The gap is just as wide between men and women workers who did not go to college.
It is illegal to pay women less for equal work. But the law says nothing about paying people differently if they do different jobs. And experts say that's the problem: The pay gap reflects lower salaries paid in fields traditionally dominated by women and the difficulty women have breaking through the so-called "glass ceiling" to higher-paid executive positions.
Some said women are paid less because it's profitable for their companies.
"... discrimination pays, otherwise it wouldn't have flourished so long," said Karen Nussbaum, executive director of 9 to 5, a Cleveland- based association of 15,000 working women. "You can bet people say, 'We can get her for less than we can get him.' You know it goes on."
Women earn less if they choose careers in fields dominated by women, such as nursing, social work, clerical jobs and teaching in the public schools, experts say.
"The fact of the matter is, many women don't wish to go into male-dominated occupations," said Carolin Head, assistant director of the American Association of University Women. "It is not acceptable in this country to tell nurses and teachers that if they want to make more, they need to choose a different occupation."
Heidi Hartman, an economist and director of the Institute for Women's Policy Research, said her organization's studies show a year of experience adds about 7 cents an hour to women's pay, compared with 24 cents an hour for men.
"Women's jobs have not been structured to reward experience," Hartman said. "That means there's no incentive to train them, to have productivity increases or skills increases."
Adult women with four years of high school on average earn $17,809 a year, about two-thirds of what a man with similar education would earn. With four years of college, women's earnings rise to $27,344.
That's only about $600 more than what an adult man with a high- school education earns. Four years of college increases his pay to $42,500, more than $15,000 above what a college-educated woman earns.
The study confirmed other findings that women get a raw deal on pay day and on the promotion list.
*The Feminist Majority Foundation recently found that fewer than 3 percent of the top jobs at Fortune 500 companies were held by women.
*A Labor Department study of promotion in nine big companies prompted Labor Secretary Lynn Martin in August to vow to shatter the "glass ceiling" that bars women and minorities from the executive suites.
*The Bureau of Labor Statistics since 1979 has collected figures showing women's pay overall has lagged behind men's. In that year women earned 62 cents for each dollar earned by men. Since then their earnings have crept up to 70 cents on the dollar.
*Even on the tennis court women lose out financially. Officials of the Wimbledon tournament in May said the women's champion would receive $367,000, but the men's champion would get $408,000.
Some groups, like the National Commission on Pay Equity, are lobbying employers to target women in their recruiting for traditionally male jobs.
"If the opportunities are there, women will train for them," said the organization's acting director, Kelly Jenkins.

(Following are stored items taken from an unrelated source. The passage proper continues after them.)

Computed values

AlB3N4 (space group Pmm2), at 1 GPa | PBE+D3(BJ) | a: 2.635 Å | b lattice parameter: 6.452 Å | c-axis lattice parameter: 4.700 Å | density: 2.399 g/cc | mean NN distance: 1.498 Å
BaCaMg4P4 (space group P2/m) | DFT-r2SCAN | a: 7.305 Å | b lattice parameter: 4.296 Å | c-axis lattice parameter: 7.455 Å | density: 2.829 g/cc | mean NN distance: 2.684 Å | conventional unit cell angle β: 90.28 deg
W2Mo2S3Se5 (space group Cm), +1% biaxial strain in the (100) plane | r2SCAN+D3(BJ) | a: 26.10 Å | b lattice parameter: 3.283 Å | c-axis lattice parameter: 5.686 Å | density: 7.337 g/cc | mean NN distance: 2.462 Å | d_min(S–first shell): 2.409 Å
In3Al2N2P3 (space group R3m), at 2.5 GPa | DFT-PBEsol | a: 3.704 Å | c-axis lattice parameter: 46.71 Å | density: 4.661 g/cc | mean NN distance: 2.198 Å
CV2 (space group P-3m1), +1.5% biaxial strain in the (0001) plane | DFT-PBEsol | a: 2.902 Å | c-axis lattice parameter: 4.448 Å | density: 5.828 g/cc | mean NN distance: 2.017 Å | d_min(C–first shell): 2.017 Å | d_max from C to its first coordination shell: 2.017 Å [observed: unstrained CV2 (Mo2C type, P-3m1): density = 5.75 g/cm³ (x-ray); unstrained CV2 (Mo2C type, pseudohexagonal, P-3m1): a = 2.906, c = 4.597 Å]
Mn6SnGeC2 (space group P4/mmm), -4.5% biaxial strain in the (001) plane | DFT-PBEsol | a: 3.623 Å | c-axis lattice parameter: 7.782 Å | density: 8.861 g/cc | mean NN distance: 1.990 Å | d_min(Mn–first shell): 1.815 Å | d_max from Mn to its first coordination shell: 1.958 Å
Ge3Cl8 (space group P21/c), -0.8% uniaxial strain along [010] | rev-vdW-DF2 | a: 6.909 Å | b lattice parameter: 6.230 Å | c-axis lattice parameter: 13.26 Å | density: 3.129 g/cc | mean NN distance: 2.368 Å | d_min(Ge–first shell): 2.271 Å
Al2NP (space group P-6m2) | PBE+D3(BJ) | a: 3.604 Å | c-axis lattice parameter: 6.838 Å | density: 2.136 g/cc | mean NN distance: 2.081 Å
InGa2Al3Sb6 (space group P31m), -1.2% uniaxial strain along [0001] | DFT-PBE | a: 7.682 Å | c-axis lattice parameter: 7.194 Å | density: 4.813 g/cc | mean NN distance: 2.692 Å | d_min(In–first shell): 2.837 Å | d_max from In to its first coordination shell: 2.837 Å
Y3TlZnP4 (space group P-43m) | DFT-PBE | a: 6.479 Å | density: 4.032 g/cc | mean NN distance: 2.639 Å | d_min(Zn–first shell): 2.496 Å | d_max from Zn to its first coordination shell: 2.496 Å
rhombohedral aluminum carbide, -3% biaxial strain in the (0001) plane | DFT-PBE | a: 3.253 Å | c-axis lattice parameter: 25.35 Å | density: 3.086 g/cc | mean NN distance: 1.948 Å | d_min(C–first shell): 1.912 Å | d_max from C to its first coordination shell: 2.222 Å [observed: unstrained Al4C3 (D71, R-3m): density = 2.95 g/cm³; unstrained Al4C3 (D7_1 type, R-3m): a = 3.33, c = 24.98 Å]
TaNb5N6 (space group P-6m2), at 10 GPa | DFT-PBE | a: 2.952 Å | c-axis lattice parameter: 16.55 Å | density: 9.696 g/cc | mean NN distance: 2.191 Å | d_min(Nb–first shell): 2.189 Å | d_max from Nb to its first coordination shell: 2.201 Å
hcp iridium (space group P6_3/mmc), at 15 GPa | DFT-r2SCAN | a: 2.702 Å | c-axis lattice parameter: 4.379 Å | density: 23.06 g/cc | mean NN distance: 2.688 Å | d_min(Ir–first shell): 2.688 Å | d_max from Ir to its first coordination shell: 2.702 Å [observed: Ir (phase not stated) at ambient pressure: density = 22560 kg/m³ (150 K)]
CuMn2BiSe4 (space group Cm), +2% uniaxial strain along [010] | DFT-PBEsol | a: 13.91 Å | b lattice parameter: 4.202 Å | c-axis lattice parameter: 6.601 Å | density: 6.029 g/cc | mean NN distance: 2.463 Å | d_min(Cu–first shell): 2.402 Å
NbW2MoSe8 (space group Imm2) | PBE+D3(BJ) | a: 3.317 Å | b lattice parameter: 25.24 Å | c-axis lattice parameter: 5.748 Å | density: 8.203 g/cc | mean NN distance: 2.542 Å | d_min(Se–first shell): 2.537 Å
Ge2SiC (space group P3m1), +3% biaxial strain in the (0001) plane | DFT-PBE | a: 3.696 Å | c-axis lattice parameter: 6.020 Å | density: 4.323 g/cc | mean NN distance: 2.153 Å | d_min(Si–first shell): 2.338 Å | d_max from Si to its first coordination shell: 2.434 Å
CrFe2 (space group Fmmm), +0.5% biaxial strain in the (001) plane | DFT-PBEsol | a: 2.874 Å | b lattice parameter: 3.888 Å | c-axis lattice parameter: 11.73 Å | density: 8.297 g/cc | mean NN distance: 2.417 Å | d_min(Cr–first shell): 2.417 Å
LiNbS2 (space group P-6m2), -1.5% biaxial strain in the (0001) plane | DFT-PBEsol | a: 3.237 Å | c-axis lattice parameter: 26.93 Å | density: 4.455 g/cc | mean NN distance: 2.457 Å | d_min(Nb–first shell): 2.456 Å | d_max from Nb to its first coordination shell: 2.525 Å
MgCdTe2 (space group R3m) | DFT-PBE | a: 4.646 Å | c-axis lattice parameter: 45.40 Å | density: 4.602 g/cc | mean NN distance: 2.834 Å
SnGeSi5C5 (space group Cm), +1% biaxial strain in the (001) plane | DFT-r2SCAN | a: 16.87 Å | b lattice parameter: 3.000 Å | c-axis lattice parameter: 10.17 Å | density: 3.178 g/cc | mean NN distance: 1.863 Å | d_min(Si–first shell): 1.751 Å
hafnium indium carbide MAX phase (space group P6_3/mmc), +3% biaxial strain in the (0001) plane | DFT-PBE | a: 3.424 Å | c-axis lattice parameter: 14.66 Å | density: 10.79 g/cc | mean NN distance: 2.523 Å | d_min(C–first shell): 2.308 Å | d_max from C to its first coordination shell: 2.308 Å [observed: unstrained Hf2InC (P63/mmc): a = 3.31 Å (powder, X-ray diffraction), density = 11.57 g/cm³ (theoretical density from lattice parameters)]
ScBN2 (space group Cm) | DFT-PBEsol | a: 24.11 Å | b lattice parameter: 2.807 Å | c-axis lattice parameter: 4.470 Å | density: 3.684 g/cc | mean NN distance: 1.705 Å | conventional unit cell angle β: 92.74 deg
rhombohedral bismuth ferrite (space group R3c), at 7.5 GPa | DFT-PBEsol | a: 5.479 Å | c-axis lattice parameter: 13.17 Å | density: 9.103 g/cc | mean NN distance: 1.995 Å | d_min(Fe–first shell): 1.914 Å | d_max from Fe to its first coordination shell: 2.054 Å [observed: BiFeO3 (rhombohedral R3c) at ambient pressure: density = 8.33 g/cm³ (powder, X-ray density, XRD Rietveld); BiFeO3 (R3c) at ambient pressure: a = 5.58, c = 13.857 Å (powder X-ray diffraction)]
CdCrV3O10 (space group C2/m) | PBE+U | a: 20.96 Å | b lattice parameter: 3.732 Å | c-axis lattice parameter: 12.06 Å | conventional unit cell angle β: 99.90 deg
MgCd3Zn3Se7 (space group R3m), +3% biaxial strain in the (0001) plane | DFT-PBEsol | a: 4.267 Å | c-axis lattice parameter: 70.05 Å | density: 5.010 g/cc | mean NN distance: 2.523 Å | d_min(Cd–first shell): 2.627 Å | d_max from Cd to its first coordination shell: 2.638 Å
MgZnSi2N4 (space group Pc), +1% biaxial strain in the (001) plane | DFT-PBE | a: 5.104 Å | b lattice parameter: 5.345 Å | c-axis lattice parameter: 8.144 Å | density: 3.867 g/cc | mean NN distance: 1.837 Å | d_min(Zn–first shell): 2.069 Å
AlBAs2 (space group I212121), -1% uniaxial strain along [001] | DFT-r2SCAN | a: 5.264 Å | b lattice parameter: 5.373 Å | c-axis lattice parameter: 20.25 Å | density: 4.353 g/cc | mean NN distance: 2.199 Å | d_min(As–first shell): 2.121 Å
PtNiGe (space group Pm), -1% uniaxial strain along [001] | DFT-PBEsol | a: 6.223 Å | b lattice parameter: 3.515 Å | c-axis lattice parameter: 6.317 Å | density: 13.32 g/cc | mean NN distance: 2.374 Å | d_min(Pt–first shell): 2.398 Å
Bi2RuFeO6 (space group R3), -0.5% biaxial strain in the (0001) plane | DFT-PBEsol | a: 5.590 Å | c-axis lattice parameter: 13.41 Å | density: 9.207 g/cc | mean NN distance: 2.065 Å | d_min(Bi–first shell): 2.337 Å | d_max from Bi to its first coordination shell: 2.416 Å
HfW3Mo2N6 (space group P-3m1), +1% biaxial strain in the (0001) plane | DFT-PBEsol | a: 2.883 Å | c-axis lattice parameter: 17.12 Å | density: 13.55 g/cc | mean NN distance: 2.183 Å | d_min(Hf–first shell): 2.262 Å | d_max from Hf to its first coordination shell: 2.262 Å
beta-Fe2PO5, +0.8% uniaxial strain along [001] | DFT-r2SCAN | a: 5.330 Å | c-axis lattice parameter: 12.59 Å | density: 4.137 g/cc | mean NN distance: 1.728 Å | d_min(P–first shell): 1.529 Å | d_max from P to its first coordination shell: 1.529 Å [observed: unstrained Fe2PO5 (β, I41/amd): a = 5.336, c = 12.457 Å; unstrained Fe2PO5 (Pnma): density = 4.18 g/cm³ (single crystal, direct density measurement)]
ordered Sc2Se0.5S2.5, isolated sheet | DFT-PBE | a: 3.534 Å | b lattice parameter: 13.88 Å | mean NN distance: 2.498 Å | thickness between the outermost atoms: 6.298 Å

Also, "it's a problem of encouraging women to think about those careers as careers that are open to them."
The census study found men and women age 25 and over had about an equal chance of having a high-school education. For both, more than three-fourths had four years of high school, the highest level ever. In 1940, less than a fourth of Americans were that highly educated.
Women were less likely to get a full college education. Fewer than one out of every five women had at least four years of college, compared to one out of four men. Overall, 21 percent of Americans had four years of college or more. In 1940, fewer than 5 percent of Americans had that much college.
The study was based on a survey of 58,000 households covering level of education in 1989.